41.39N 70.62W

Martha’s Vineyard Island Corn: Right Here, Right Now

One of the glories of summer’s end is Island corn, a rare treat available only during an always-too-brief season. Freshly picked corn offers a taste that simply can’t be duplicated by its supermarket counterpart.  Sitting on your plate within hours of making the transition from stalk to table—with a brief  interlude of boiling, steaming  or husk-on roasting—corn is as fast a food as nature offers.

But while the profusion of corn lasts, I like to eat as much of it as possible. Enter corn chowder — summer’s ultimate comfort food.
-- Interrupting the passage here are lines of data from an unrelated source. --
First-principles data

compound & symmetry & system & functional & remark & computed bandgap energy [eV] & measured \\
\hline
α-anhydrous magnesium sulfate & - & - & hybrid DFT (HSE06) & - & 7.87 & - \\
cubic zinc monosulfide & - & uniaxial ε_[001] = +2%, ε_⊥ = 0 & vdW-DF3-opt1 & - & 1.89 & unstrained ZnS (β, F-43m): band gap 3.6 eV (0 K) \\
tetragonal LiNaK₂S₂ & P4̄m2 & - & hybrid DFT (HSE06) & - & 3.98 & - \\
rhombohedral BiTaNa₂O₆ & R3 & -0.8% (101̄0) biaxial strain & hybrid DFT (HSE06) & - & 2.79 & - \\
monoclinic discandium trisulfide & C2/c & - & evGW0@r²SCAN & - & 2.69 & Sc2S3 (Fddd): band gap 2.8 eV \\
WC-type molybdenum mononitride & - & - & AM05 & - & 0.00 & MoN (hexagonal, ordered, P63mc): band gap 0 eV (a metal, no gap) \\
orthorhombic BiZnTe & Pmn2₁ & with the lattice vectors of NiBiTe & hybrid DFT (HSE06) & - & 0.00 & - \\
monoclinic ZnBa₂O₂I₂ & C2/m & with the lattice vectors of Sr₂ZnO₂I₂ & PBEsol+D3(BJ) & - & 3.56 & - \\
orthorhombic NbRuCN & Amm2 & with the lattice vectors of RuMoCN & HISS & - & 0.00 & - \\
SrMgAg2Zn2 & P-3m1 & - & HSE03 & - & 0.00 & - \\
YAlF6 & Fm-3m & +1.5% biaxial strain in the (001) plane & BLYP & - & 7.13 & - \\
tetragonal LiH₄WNS₄ & I4̄ & - & HSE06+D3 & - & 2.79 & - \\
trigonal Zn₂BeSeS₂ & P3m1 & - & DFT (r2SCAN) & - & 2.67 & - \\
orthorhombic Al₂GaSb₃ & Cmc2₁ & - & DFT (r2SCAN) & - & 0.97 & - \\
orthorhombic NiZr₃N & Cmcm & - & optPBE-vdW & - & 0.00 & - \\
Pt10CuNi & Imm2 & - & DFT (r2SCAN) & - & 0.00 & - \\
tetragonal AlBP₂ & P4̄m2 & -1% (001) biaxial strain & B3LYP & - & 1.94 & - \\
orthorhombic NiPtIrTi & Pmmm & - & r²SCAN+SOC & - & 0.00 & - \\
trigonal B₄N₂PAs & P3m1 & external pressure of 3 GPa & hybrid DFT (HSE06) & doubtful & 0.27 & - \\
monoclinic Hg₂Mg₂Te₃Se & Cm & - & TASK & - & 1.51 & - \\
trigonal Hf₂NaN₃ & P3̄m1 & +0.5% (0001) biaxial strain & M06 & - & 3.81 & - \\
InGaN2 & I-42d & -0.5% biaxial strain in the (001) plane & DFT (LDA) & - & 0.48 & In0.5Ga0.5N (alloy, wurtzite, P63mc): band gap 1.75 eV (film, 295 K, optical absorption) \\
trigonal Zn₂MgO₃ & P3m1 & external pressure of 15 GPa & DFT (PBEsol) & - & 1.36 & Zn2MgO3 (alloy, P63mc): band gap 3.99 eV (film, optical transmission) \\
rhombohedral Al₅P₃BiSb & R3m & - & HISS & - & 0.43 & - \\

The basic recipe couldn’t be simpler: Strip corn from its cob; sauté diced onion in butter, then add the corn kernels with enough liquid (made by boiling the stripped cobs in a veggie broth for about an hour) to cover. Simmer for about 20 minutes. Remove about a quarter of the kernels from the pot. Set these aside. Then blend  what’s remaining in the pot to a smooth or nearly smooth consistency. Add milk, cream or half and half to taste. Add the reserved kernels back into the pot. If you’d like a hardier chowder, now’s the time to add some diced, boiled potatoes. Salt and pepper to taste.
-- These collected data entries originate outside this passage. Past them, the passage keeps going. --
Calculated properties

We ran PBEsol on Mg4ZnAl (I422) and found that its bulk resistivity at room temperature is 7.7 uOhm cm.

We ran r2SCAN on BaLaZr2O5 (P4/mmm) and found that its bulk resistivity at room temperature is 105.8 uOhm cm.

When V2In (I4/mmm) (-1.5% uniaxial strain along [001]) is calculated with r2SCAN, the bulk resistivity at room temperature is 16.4 uOhm cm.

We ran r2SCAN on orthorhombic N2Nb2RuTi (Imm2) (in the unit cell of TiMo2RuN2) and found that its bulk resistivity at room temperature is 46.3 uOhm cm.

When rhombohedral AuBaMg2 (R3m) is calculated with PBEsol, the bulk resistivity at room temperature is 31.4 uOhm cm.

When hexagonal Ru2Ta (P-6m2) is calculated with PBEsol, the bulk resistivity at room temperature is 31.7 uOhm cm.

When tetragonal B2NbTi2 (P4/mbm) is calculated with r2SCAN, the bulk resistivity at room temperature is 27.9 uOhm cm.

We ran r2SCAN on Cd2Y (Fd-3m) and found that its bulk resistivity at room temperature is 41.2 uOhm cm.

We ran PBEsol on MgTaRh2 (I4/mmm) and found that its bulk resistivity at room temperature is 18.4 uOhm cm.

We ran PBEsol on Cu6InSn (Fm-3m) and found that its bulk resistivity at room temperature is 5.8 uOhm cm.

We ran PBEsol on hexagonal MoN4Ti3 (P-6m2) (in the unit cell of W3MoN4) and found that its bulk resistivity at room temperature is 55.0 uOhm cm.

We ran r2SCAN on tetragonal C2N2NbTi3 (I4/mmm) and found that its bulk resistivity at room temperature is 24.3 uOhm cm.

When amorphous Si-H-C-N (29 at.% H, 21 at.% C and 12 at.% N, balance Si, density 2.510 g/cm³) is calculated with r2SCAN with HSE06's shift (remark: a learned potential made the glass; this method failed a lab check: refractive index), the refractive index (633 nm) is 2.394.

Simulation summary

* amorphous Ga₁₆Ge₅₀S₃₄: r2SCAN+rVV10 (remark: a learned potential made the glass) average Born effective charge of Ga 2.63 e, average Born effective charge of Ge 0.77 e, average Born effective charge of S -2.36 e
* amorphous (SiO₂)₀.₈₂₄(B₂O₃)₀.₁₇₆: r2SCAN+rVV10 (remark: a learned potential made the glass) average Born effective charge of B 2.15 e, average Born effective charge of O -1.58 e, average Born effective charge of Si 3.25 e
* amorphous (SnO₂)₀.₇₆(In₂O₃)₀.₁₇(WO₃)₀.₀₇: r2SCAN+rVV10 (remark: a learned potential made the glass) average Born effective charge of In 3.44 e, average Born effective charge of O -2.11 e, average Born effective charge of Sn 4.13 e, average Born effective charge of W 5.75 e
* amorphous (ZnO)₀.₆₆₇(SnO₂)₀.₂₇₅(In₂O₃)₀.₀₅₈: r2SCAN+rVV10 (remark: a learned potential made the glass) average Born effective charge of In 3.26 e, average Born effective charge of O -2.08 e, average Born effective charge of Sn 3.91 e, average Born effective charge of Zn 2.15 e
* amorphous Si₄₆Te₃₁S₂₃: r2SCAN+rVV10 (remark: a learned potential made the glass) average Born effective charge of S -1.68 e, average Born effective charge of Si 1.41 e, average Born effective charge of Te -0.85 e
* amorphous Hf₀.₆₈Al₀.₂Zr₀.₁₂O₁.₂N₀.₄₆₇: r2SCAN+rVV10 (remark: a learned potential made the glass) average Born effective charge of Al 3.02 e, average Born effective charge of Hf 4.84 e, average Born effective charge of N -3.12 e, average Born effective charge of O -2.52 e, average Born effective charge of Zr 4.97 e
* amorphous Si₀.₆Al₀.₄O₁.₆₆₈N₀.₀₈₈: r2SCAN+rVV10 (remark: a learned potential made the glass) average Born effective charge of Al 2.70 e, average Born effective charge of N -1.99 e, average Born effective charge of O -1.68 e, average Born effective charge of Si 3.18 e
* amorphous As₁₅Se₈₅: r2SCAN+rVV10 (remark: a learned potential made the glass) average Born effective charge of As 1.53 e, average Born effective charge of Se -0.26 e
* amorphous (In₂O₃)₀.₇₂₆(Ga₂O₃)₀.₁₆(SnO₂)₀.₁₁₃: r2SCAN+rVV10 (remark: a learned potential made the glass) average Born effective charge of Ga 3.01 e, average Born effective charge of In 3.28 e, average Born effective charge of O -2.14 e, average Born effective charge of Sn 4.00 e
* amorphous (HfO₂)₀.₄₉₆(La₂O₃)₀.₁₉₅(Al₂O₃)₀.₁₈(Y₂O₃)₀.₁₂₈: r2SCAN+rVV10 (remark: a learned potential made the glass) average Born effective charge of Al 2.79 e, average Born effective charge of Hf 4.71 e, average Born effective charge of La 4.13 e, average Born effective charge of O -2.36 e, average Born effective charge of Y 3.81 e
* amorphous (TiO₂)₀.₉₅₃(Bi₂O₃)₀.₀₄₇: r2SCAN+rVV10 (remark: a learned potential made the glass) average Born effective charge of Bi 4.81 e, average Born effective charge of O -2.70 e, average Born effective charge of Ti 5.35 e
* amorphous Ge₂₈Sb₅Te₂₄Se₄₃: r2SCAN+rVV10 (remark: a learned potential made the glass) average Born effective charge of Ge 2.34 e, average Born effective charge of Sb 2.61 e, average Born effective charge of Se -1.47 e, average Born effective charge of Te -0.60 e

Calculated properties

1. 3R-Ta2CS2 (space group #166), ε_biax = +2% in the (0001) plane: r²SCAN+D3(BJ) volume per atom 16.2 Å3/atom
2. Ti3S4SeTe (space group P3m1): HSE06+D3(BJ) theoretical band gap 0.00 eV
3. PuIr3B2 (space group #191), ε_biax = +1.6% in the (0001) plane: HSE12s theoretical band gap 0.00 eV
4. YLuAl2O6 (space group P-3m1), +2% uniaxial strain along [1-100]: r2SCAN electron effective mass m* 0.39 mₑ
5. AlPS2Se2 (space group P1): PBEsol volume per atom 23.8 Å3/atom
6. Ba2AgAu4Sb3 (space group #115), +1.5% strain applied along the [110] axis: PBEsol volume per atom 25.2 Å3/atom
7. GeSiC (space group #164), ε_biax = -2.4% in the (0001) plane: GFN1-xTB (tight binding) volume per atom 15.5 Å3/atom
8. In4Al3P4As3 (space group #160), pressurized to 1 GPa: r2SCAN electron effective mass m* 0.11 mₑ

Simulation summary

At the HISS level, V_C near SiO2/4H-SiC on the polar (0001) and (000-1) faces (0.6 Å into the 4H-SiC from interface 2, the C face, (000-1), of 4H-SiC against SiO2, at a site bonded to 4 Si, Fermi level at the VBM of 4H-SiC, against graphite) (remark: one site in one model; the defect moves or rebonds away from this site; not checked against measurements) shows a formation energy, charge state +2 of 0.84 eV and a formation energy, charge state +1 of 2.52 eV.
At the rev-vdW-DF2 level, Al(Me-amd)Cl adsorbed on Al/Ni-terminated NiAl(110) (Me-amd: N,N'-dimethylacetamidinate) (remark: this method missed its lab check) shows a formation energy relative to Al(s), CH4(g), NH3(g), HCl(g) and H2(g) of 0.69 eV.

First-principles data

Compound & Symmetry & Method & Remark & Absolute value of the spin polarization at EF [%] & Magnetic energy difference ΔE = E_other − EFM (lowest-energy other order) [meV per magnetic atom] \\
\hline
cesium sodium titanium oxide Cs3Na2Ti8O18 & C2/m, No. 12 & r2SCAN & the magnetic order is undecided & 79 & -3 \\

Computed values

compound  space group  functional  computed least direct gap [eV]
Li$_{7}$Si$_{2}$O$_{6}$(AsO$_{4}$)  Pmn2$_{1}$, orthorhombic  HSE06 hybrid DFT  6.85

## Li2AgVCl6 in R3
r²SCAN+U results
n-type DOS effective mass: 3.5 m_e
NC (300 K): 1.7e+20 per cm³
spacing of the two lowest conduction bands in the spin channel of the CBM: 1.47 eV
energy of the opposite-spin conduction band minimum above the CBM: 1.26 eV
mh: 6.3 m_e
m*_DOS,h: 9.7 m_e

## CsAgCaBr4 in P21/m
r²SCAN+rVV10 results
n-type DOS effective mass: 0.39 m_e
NC (300 K): 6.1e+18 per cm³
energy separation between the two lowest conduction bands: 1.18 eV
mh: 1.9 m_e
m*_DOS,h: 5.1 m_e
300 K effective density of valence-band states NV: 2.9e+20 per cm³

## KZn2Cl5 in P21/m
r²SCAN+rVV10 results
n-type DOS effective mass: 0.46 m_e
NC (300 K): 7.7e+18 per cm³
energy separation between the two lowest conduction bands: 1.23 eV
mh: 6.2 m_e
m*_DOS,h: 9.2 m_e
300 K effective density of valence-band states NV: 7e+20 per cm³

## KBi4F13 in I-4
r2SCAN results
n-type DOS effective mass: 4.6 m_e
NC (300 K): 2.5e+20 per cm³
energy separation between the two lowest conduction bands: 0.38 eV
mh: 6.1 m_e
m*_DOS,h: 7.5 m_e
300 K effective density of valence-band states NV: 5.1e+20 per cm³

## KGdPdO3 in C2/m
r2SCAN results
n-type DOS effective mass: 3.4 m_e
NC (300 K): 1.6e+20 per cm³
spacing of the two lowest conduction bands in the spin channel of the CBM: 0.13 eV
mh: 2.5 m_e
m*_DOS,h: 10 m_e
300 K effective density of valence-band states NV: 8.1e+20 per cm³

## Ba3CeNi2O8 in P-3m1
r²SCAN+U results
n-type DOS effective mass: 4.0 m_e
NC (300 K): 2e+20 per cm³
spacing of the two lowest conduction bands in the spin channel of the CBM: 0.47 eV
mh: 6.5 m_e
m*_DOS,h: 6.6 m_e
300 K effective density of valence-band states NV: 4.2e+20 per cm³

## Cr2SiO4 in Fddd
r²SCAN+U results
n-type DOS effective mass: 2.0 m_e
NC (300 K): 6.8e+19 per cm³
spacing of the two lowest conduction bands in the spin channel of the CBM: 0.06 eV
mh: 5.3 m_e
m*_DOS,h: 12 m_e
300 K effective density of valence-band states NV: 1e+21 per cm³

## C16H16 in P21/c
r²SCAN+rVV10 results
n-type DOS effective mass: 2.0 m_e
NC (300 K): 6.8e+19 per cm³
energy separation between the two lowest conduction bands: 0.24 eV
mh: 2.1 m_e
m*_DOS,h: 3.0 m_e
300 K effective density of valence-band states NV: 1.3e+20 per cm³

Want something a little less basic? 

Try these season-appropriate add-ins to bump your corn chowder up a notch without obscuring its sunny, sweet flavor:

  • Chop a handful of fresh basil until it is very fine, bordering on pasty.  Soak this in a neutral oil overnight, then strain through a fine mesh sieve. Dribble some of the resulting deep green oil, infused with the basil’s herb-y flavor, onto your chowder.
  • Blend your favorite red chili pepper (a single canned chipotle is my choice) with a little water or oil to form a thick paste. Swirl a dot of the thick, adobe-red sauce into your chowder transforming it instantly from soothing to scintillating.
  • A grilled tomato slice atop your chowder makes it taste like a bowl full of summertime.
  • For a crunchy and peppery contrast to corn chowder’s lush sweetness, add a generous pinch of watercress, radish sprouts or micro-greens.
  • Float a perfectly poached Katama oyster atop your chowder. The briny taste gives the chowder’s mellow edge focus and the two gentle textures together on your tongue are nothing short of awesome.